Blecker described himself as a retributionist, meaning that he is committed to ending the conviction of innocent people to the death penalty while making sure that “punishment matches the crime” for those who are not innocent.

He continued his speech by trying to refute Turberville’s argument that the death penalty perpetuates racial biases and discrimination in America, claiming instead that racial prejudice is not a factor in death penalty sentences. Although he admitted that it is much more likely that a person would be sentenced to death row if the victim were white rather than black, he maintained that this “does not mean that we devalue black life, or that that should be the only interpretation.”
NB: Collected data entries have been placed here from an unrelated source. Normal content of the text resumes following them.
First-principles data

transition-state theory on rev-vdW-DF2//r2SCAN+rVV10 predicts that the reaction O-H* + Mo(NMe2)4 → O-Mo(NMe2)3* + HNMe2 (Mo(NMe2)4 = tetrakis(dimethylamido)molybdenum) at a full inhibitor layer of aniline (bound by aniline + OH* → C6H6N* + H2O; 4.5 per nm²) on amorphous Al2O3 surface with an OH density of 7.2 nm⁻² (10 Pa gas pressure, 1.11 nm² cell) (remark: not checked against measurements; from a constrained structure, not a true saddle; its electronic state is in doubt; one patch of a glass that a learned potential made; other bonds change too; the final products' energy is unknown; the slab has a lower form; with estimated vibrations) has a base-10 logarithm of the per-site net rate in s⁻¹ at 150 °C, assuming no competing reactions of -134.1, a base-10 logarithm of the per-site net rate in s⁻¹ at 250 °C, assuming no competing reactions of -109.5 and a base-10 logarithm of the per-site net rate in s⁻¹ at 350 °C, assuming no competing reactions of -92.8. transition-state theory on r2SCAN+rVV10 gives the reaction O-[C4H12NSi]* + Hf(OtBu)4 → O-Hf(OtBu)3* + [C4H12NSi]OtBu (Hf(OtBu)4 = tetrakis(tert-butoxo)hafnium) at a full inhibitor layer of bis(dimethylamino)dimethylsilane (bound by SiMe2(NMe2)2 + H* → SiC4H12N* + C2H7N; 2.1 per nm²) on amorphous SiO2 surface with an OH density of 4.1 nm⁻² (10 Pa gas pressure, 1.45 nm² cell) (remark: not checked against measurements; crowded by its periodic images; one patch of a glass that a learned potential made; the slab has a lower form; with estimated vibrations) a base-10 logarithm of the per-site net rate in s⁻¹ at 150 °C, assuming no competing reactions of -31.0, a base-10 logarithm of the per-site net rate in s⁻¹ at 250 °C, assuming no competing reactions of -26.3 and a base-10 logarithm of the per-site net rate in s⁻¹ at 350 °C, assuming no competing reactions of -23.0. transition-state theory on r2SCAN+rVV10 predicts that the reaction [C2H3O2]* + Ru(cymene)(chd) → [C2H3O2]Ru(cymene)* + chd (Ru(cymene)(chd) = (1,3-cyclohexadiene)(p-cymene)ruthenium) at a full inhibitor layer of acetic acid (bound by AcOH + NH2* → C2H3O2* + NH3; 4.3 per nm²), less one molecule per cell, on amorphous Si3N4 with 4.3 NH2 and 4.3 NH per nm² (1.16 nm² cell, gas at 10 Pa) (remark: not checked against measurements; from a constrained structure, not a true saddle; its edge-sharing tetrahedra may be unusually reactive; one patch of a glass that a learned potential made; the slab has a lower form; the true top may be higher; with estimated vibrations) has a base-10 logarithm of the per-site net rate in s⁻¹ at 150 °C, assuming no competing reactions of -28.1, a base-10 logarithm of the per-site net rate in s⁻¹ at 250 °C, assuming no competing reactions of -22.9 and a base-10 logarithm of the per-site net rate in s⁻¹ at 350 °C, assuming no competing reactions of -19.3. transition-state theory on r2SCAN+rVV10 gives the reaction OH* + BuNH2 → C4H10N* + H2O (BuNH2 = butylamine) on amorphous HfO2 surface with an OH density of 6.7 nm⁻² (10 Pa gas pressure, 1.19 nm² cell) (remark: this method missed its lab check on sticking probabilities; one patch of a glass that a learned potential made) a base-10 logarithm of the per-site net rate in s⁻¹ at 150 °C, assuming no competing reactions of -5.6, a base-10 logarithm of the per-site net rate in s⁻¹ at 250 °C, assuming no competing reactions of -1.9, a base-10 logarithm of the per-site net rate in s⁻¹ at 350 °C, assuming no competing reactions of -1.0 and a base-10 logarithm of the per-site net rate in s⁻¹ at 450 °C, assuming no competing reactions of -0.5. transition-state theory on r2SCAN+rVV10 predicts that the reaction Mo(CO)6 → Mo(CO)6* (between the inhibitors) at a full inhibitor layer of bis(dimethylamino)dimethylsilane (bound by SiMe2(NMe2)2 → SiC4H12N* + C2H6N*; 1.3 per nm²) on bare W(110) surface (10 Pa gas pressure, 1.48 nm² cell) (remark: not checked against measurements; from a constrained structure, not a true saddle; the inhibitors move aside, over an unknown barrier; the top may be a constrained point on the way into the layer; with estimated vibrations) has a base-10 logarithm of the per-site net rate in s⁻¹ at 150 °C, assuming no competing reactions of 1.2, a base-10 logarithm of the per-site net rate in s⁻¹ at 250 °C, assuming no competing reactions of 0.5 and a base-10 logarithm of the per-site net rate in s⁻¹ at 350 °C, assuming no competing reactions of 0.1. transition-state theory on optB88-vdW//r2SCAN+rVV10 gives the reaction Ru(tmm)(CO)3 → Ru(tmm)(CO)2* + CO* (Ru(tmm)(CO)3 = tricarbonyl(trimethylenemethane)ruthenium) at a full inhibitor layer of 1-hexyne (bound by BuCCH → C6H9* + ½ H2; 6.3 per nm²), less one molecule per cell, on bare Ru(0001) surface (10 Pa gas pressure, 1.57 nm² cell) (remark: not checked against measurements; from a constrained structure, not a true saddle; other bonds change too; the final products' energy is unknown; the top may be a constrained point on the way into the layer; with estimated vibrations) a base-10 logarithm of the per-site net rate in s⁻¹ at 150 °C, assuming no competing reactions of -41.4, a base-10 logarithm of the per-site net rate in s⁻¹ at 250 °C, assuming no competing reactions of -33.8 and a base-10 logarithm of the per-site net rate in s⁻¹ at 350 °C, assuming no competing reactions of -28.5.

Simulation summary

| formula | space group | case | functional | remark | result | experiment |
|---|---|---|---|---|---|---|
| Be₂P₂Sr | #139 | - | r²SCAN+rVV10 | - | mass density 3.34 g/cm3; cohesion energy 4.21 eV atom⁻¹ | - |
| O₃Ti₂ | #115 | - | GGA-PBEsol | - | mass density 5.30 g/cm3; DOS at the Fermi level 0.22 per eV per atom | O3Ti2 (R-3c): density 4.574 g/cm³ (X-ray) |
| F₆Hg₂Sr | #139 | - | r²SCAN | - | ΔHf -2.5 eV atom⁻¹ | - |
| Na₂O₃PbSn | #146 | - | r²SCAN | - | mass density 5.45 g/cm3; energy relative to competing phases 227 meV/atom | - |
| S₂ScY | #166 | - | r²SCAN | - | superconducting gap variation over the Fermi surface (r2SCAN) 50 %; intrinsic coherence length ξ0 from r²SCAN 96 nm; clean-limit London penetration depth (r2SCAN) 43 nm; λ⟨ω²⟩ (r2SCAN) 270 meV²; α²F-weighted log-average phonon energy from r2SCAN 15.4 meV | - |
| Cs₆MoO₁₂W₂ | #12 | - | r²SCAN | - | atomic volume 23 Å3/atom | - |
| Al₂CaGa₂ | #139 | element: Ca | PET-MAD, harmonic (on a structure that the potential relaxed and DFT didn't) | - | MLIP-predicted lowest ω_opt(Γ) (< 0 if imaginary) 66 cm-1; ML-potential frequency of the top Gamma-point phonon excluding the LO shift 301 cm-1; lowest cell-doubling zone-boundary phonon frequency (MLIP, imaginary modes shown as negative) 51 cm-1; largest imaginary phonon frequency from a machine-learning potential (given as negative, 0 if none) 0 cm-1; maximum phonon frequency (machine-learning potential) 311 cm-1; MLIP-predicted mean phonon wavenumber 184 cm-1 | - |
| AuHfTe₃Tl | #11 | - | r²SCAN, of the electrons alone, at long wavelengths | - | refraction index 3.592; optical anisotropy Δn 0.570 | - |
| MgMn₃N | #221 | - | r²SCAN | - | atomic volume 13 Å3/atom | - |
| F₄NaSc | #125 | - | r²SCAN | without LO-TO splitting | highest-frequency Γ mode without LO–TO splitting 513 cm-1 | - |
| P₃Ru | #62 | - | r²SCAN, from the Fermi surface | - | direction-averaged plasma frequency 2.19 eV | - |
| Li2NiTiO4 | P2/c | - | r²SCAN+U | - | atomic volume 9 Å3/atom | - |
| 3R delafossite CuO₂Y | - | temperature: 300 | r²SCAN | - | maximum directional lattice thermal conductivity at 300 K from the Boltzmann transport equation with r2SCAN 22.29 W/m·K; direction-averaged phonon thermal conductivity of the isotopically pure crystal at 300 K from the Boltzmann transport equation with r2SCAN 19.88 W/m·K; proportion of heat-carrying phonon scattering due to four-phonon interactions in an r2SCAN BTE calculation at 300 K 18 %; Λ50 at 300 K (phonon BTE, r2SCAN) 129.0 nm | - |
| AuCsO | #63 | - | r²SCAN+rVV10 | - | calculated band gap Eg 1.6 eV | - |
| Ag2GaBSe4 | I-4 | - | r²SCAN+rVV10 | - | mass density 5.87 g/cm3; energy relative to competing phases 24 meV/atom; cohesion energy 3.63 eV atom⁻¹ | - |
| ClIZr | #11 | - | HSE06+D3 | - | net magnetization 0.0 μB/atom | - |
| Ta2MoB4 | Immm | - | r²SCAN | - | mass density 11.75 g/cm3; energy relative to competing phases 85 meV/atom; cohesion energy 7.26 eV atom⁻¹; DOS at the Fermi level 0.32 per eV per atom | - |
| F₃GaMg | #160 | - | r²SCAN, static, by perturbation theory | - | powder-averaged static SHG coefficient 0.88 pm/V; maximum static SHG coefficient for parallel polarizations 1.67 pm/V | - |
| AgBiTe2 | Fdd2 | - | r²SCAN+D4 | - | ΔHf -0.1 eV atom⁻¹ | - |
| B₂Na₃O₆Y | #62 | - | r²SCAN | - | ΔHf -2.7 eV atom⁻¹ | - |
| Ge₂Pd₂Sr | #139 | - | r²SCAN | - | solar absorptance of a flat surface 40 %; plasmonic figure of merit −ε′/ε″ at 633 nm 0.40; reflectance at 633 nm 55 %; luminous transmittance in daylight (10 nm film) 50 %; 633 nm reflectivity contrast between light polarizations 21 points | - |
| verneite (Al₂Ca₃F₁₄Na₂) | - | - | r²SCAN+rVV10 | - | atomic volume 12 Å3/atom | volume 12.85 Å³/atom (diffraction) |
| LiYSe2 | R-3m | carriers: holes, per-atom: 0.1 | r²SCAN | - | r2SCAN-calculated critical temperature for superconductivity at a hole doping level of 0.1 per atom 0.0 K; r2SCAN-based critical temperature for superconductivity in anisotropic theory under p-type doping of 0.1 holes per atom 0.0 K; λ (r2SCAN, 0.1 holes/atom) 0.27; logarithmic average phonon frequency ω_log at 0.1 holes per atom in r2SCAN 14.5 meV | - |
| CrB-type YGe | Cmcm | - | r²SCAN | - | mass density 5.89 g/cm3; DOS at the Fermi level 0.45 per eV per atom | - |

Blecker concluded his speech with a string of dramatic, devastating anecdotes of especially violent crimes. Many of these anecdotes involved graphic descriptions of violence committed against women. At the conclusion of his speech, Blecker described the comfortable conditions of the prisons he had visited, claiming that prisoners played baseball and even suntanned. He argued that prisoners should not have any access to commissary and should instead be subjected solely to eating “nutri-loaves,” which he claimed held all nutritional requirements needed to sustain human life.

In their short rebuttal speeches, Turberville and Blecker attempted to offer more nuanced views of their positions. Turberville revealed that although she supports life without parole in place of the death penalty, she ultimately thinks that deescalating life sentences is also essential to fixing the broken American prison system. To counter Blecker’s claim about the conditions of prisons, Turberville explained that prisoners do not receive fair treatment while in prison, nor do they enjoy in lavish—or even standard—living conditions. She argued that prison conditions should be as similar to the free world as possible, because the majority of prisoners will one day be returning to the free world.

In his rebuttal, Blecker continued to offer more emotionally jarring anecdotes of what he nebulously described as “the worst of the worst of the worst” criminals, claiming that he has met several of these criminals and believes they deserve to die.

The subsequent question and answer section was perhaps best summarized by Professor of Sociology Yvonne Zylan’s question to Blecker in which she asked him to, “Tell us your principle, not your story.” Although the following questions asked by audience members suggested that the issue of capital punishment remained divisive, it seemed evident that the majority of audience members in the auditorium supported Turberville’s position by the end of the forum.